When Crabtree and fellow wideout Mario Manningham get back on the field after recovering from injuries, it may make the 49ers offense more flexible. Without effective options other than Boldin, the passing game in some games – such as against Seattle – has been bottled up.

But against the Titans Sunday, the 49ers were able to diversify a bit and sprinkle in some read-option plays that they’d put aside for much of the season. With all their focus on stopping Gore, the Titans were vulnerable to the read option, which they ran seven times for 42 yards, with Kaepernick picking up 35 on five carries, including a 20-yard TD run.

To Gore, that’s what makes San Francisco’s offense as dynamic as it’s ever been.

“Each week it’s going to be something different,” said Gore. “We’re not selfish. We just take one game at a time, just try to take small steps, the right steps, and not ups and downs. We’re trying to take small steps.”

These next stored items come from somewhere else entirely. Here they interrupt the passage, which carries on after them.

Ni1 Pt1 (#38) | DFT-r2SCAN | mean density of states in a window of roughly ±0.2 eV centred on EF: 1.186 states/eV per atom | DOS spin polarization near EF: -73.72 % | max. atomic spin moment ms: 0.939 μ_B; vs lab value: Ni0.5Pt0.5 (alloy, Fm-3m): ordered moment = 0.28 μB (for Ni, magnetic diffuse neutron scattering)
MnCd2 (P4/mmm), on the lattice of MnAl2 | PBEsol+SOC | mean density of states in a window of roughly ±0.2 eV centred on EF: 0.848 states/eV per atom | max. atomic spin moment ms: 2.260 μ_B | maximum absolute site-resolved orbital moment m_orb: 0.008 μ_B
Ag6 O6 Te1 (#148) | r2SCAN0 | calculated direct band gap: 2.749 eV
Al1 Ge1 Ni1 (#216) | DFT-PBEsol | formation energy per atom: -0.5 eV atom⁻¹
La1 Pb2 Pt1 Si1 (#107) | DFT-PBEsol | incompressibility: 81 GPa
Co6 Sc4 Ta1 Ti1 (#139) | DFT-r2SCAN (remark: doubtful) | incompressibility: 127 GPa
GdNiAl4Ge2 (R-3m) | MACE-MPA-0 (machine-learned potential) | formation energy per atom: -0.5 eV atom⁻¹
Ba1 Cu1 Zn2 (#63), +1% biaxial strain parallel to (100) | DFT-PBEsol | E_strain: 0.725 meV per atom | ⟨σ∥⟩ (tension positive): 0.647 GPa
F6 Ge1 K2 (#225) | HSE06+BSE | ground-state direct-exciton binding energy: 3.198 eV | energy of the first bright exciton: 6.479 eV | n(589 nm) with excitonic effects: 1.455; vs lab value: F6 Ge1 K2 (hexagonal): refractive index = 1.381 (at 589 nm, along c)
Mn2Cl2BrI (R3m) | SCAN+rVV10 | magnetic moment per atom: 1.7 μB per atom
Hf5C4P (Immm) | MACE-MPA-0 (machine-learned potential) | lowest Γ-point phonon frequency excluding acoustic modes (imaginary reported as negative): 58.06 cm⁻¹
ordered Al0.5In0.5N (#156) | DFT (LDA) | volume per atom: 13 Å³ per atom
C2H6N10O2 (#2), +1% biaxial strain parallel to (001) | TASK (remark: doubtful) | directionally averaged hole effective mass (harmonic mean): 5.809 m_0
Sn3Ge2Si7 (P3m1) | PET-OMat-S (machine-learned potential) | incompressibility: 63 GPa
C38H22 (#14) | DFT (LDA) | calculated bandgap energy: 1.3 eV
Ti2MnFeCu2Al2 (P-4m2) | MACE-MPA-0 (machine-learned potential) | G_Hill: 60.69 GPa | Young's modulus (Voigt–Reuss–Hill average): 156.6 GPa | C11: 226.8 GPa | C12: 51.43 GPa | C13: 98.75 GPa | C33: 167.4 GPa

DFT results

* Al(acac) adsorbed on Al-terminated θ-CuAl2(001), acac: acetylacetonate: rev-vdW-DF2 (remark: the surface itself rearranges) shortest bond from adsorbate Al to surface Al 2.65 Å, shortest bond from adsorbate C to surface Al 2.11 Å, shortest bond from adsorbate O to surface Al 1.86 Å, longest C-C bond length within the adsorbate 1.52 Å, longest Al-O bond length within the adsorbate 1.90 Å, longest C-O bond length within the adsorbate 1.51 Å
* Al(acac)(CH3) adsorbed on Al-terminated RuAl(100), acac: acetylacetonate: rev-vdW-DF2 shortest bond from adsorbate Al to surface Al 2.63 Å, shortest bond from adsorbate Al to surface Ru 2.73 Å, shortest bond from adsorbate O to surface Al 1.86 Å, shortest bond from adsorbate C to surface Al 2.20 Å, Al-C bond length within the adsorbate 1.97 Å, longest C-C bond length within the adsorbate 1.52 Å
* Al(CH3CH(CH2)CH3)(MeCp) adsorbed on Al/Sc-terminated Al3Sc(111): rev-vdW-DF2 (remark: some starts fell apart, so it may be short-lived) shortest bond from adsorbate Al to surface Al 2.63 Å, shortest bond from adsorbate Al to surface Sc 2.83 Å, shortest bond from adsorbate C to surface Sc 2.71 Å, longest Al-C bond length within the adsorbate 2.08 Å, longest C-C bond length within the adsorbate 1.54 Å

Gore then told Taylor Price of the 49ers’ team website that when the offense gets back all its players – wideouts Crabtree, Manningham and rookie Quinton Patton – “It’s going to be crazy.”

Until then, San Francisco will likely keep pounding the ball. It’s been the 49ers’ formula for success.

As Bill Williamson of reported, via ESPN Stats & Information, the 49ers have called designed runs on 59 percent of their plays during this four-game winning streak. In the team’s first three games, when San Francisco went 1-2, designed runs were called on just 35 percent of their plays.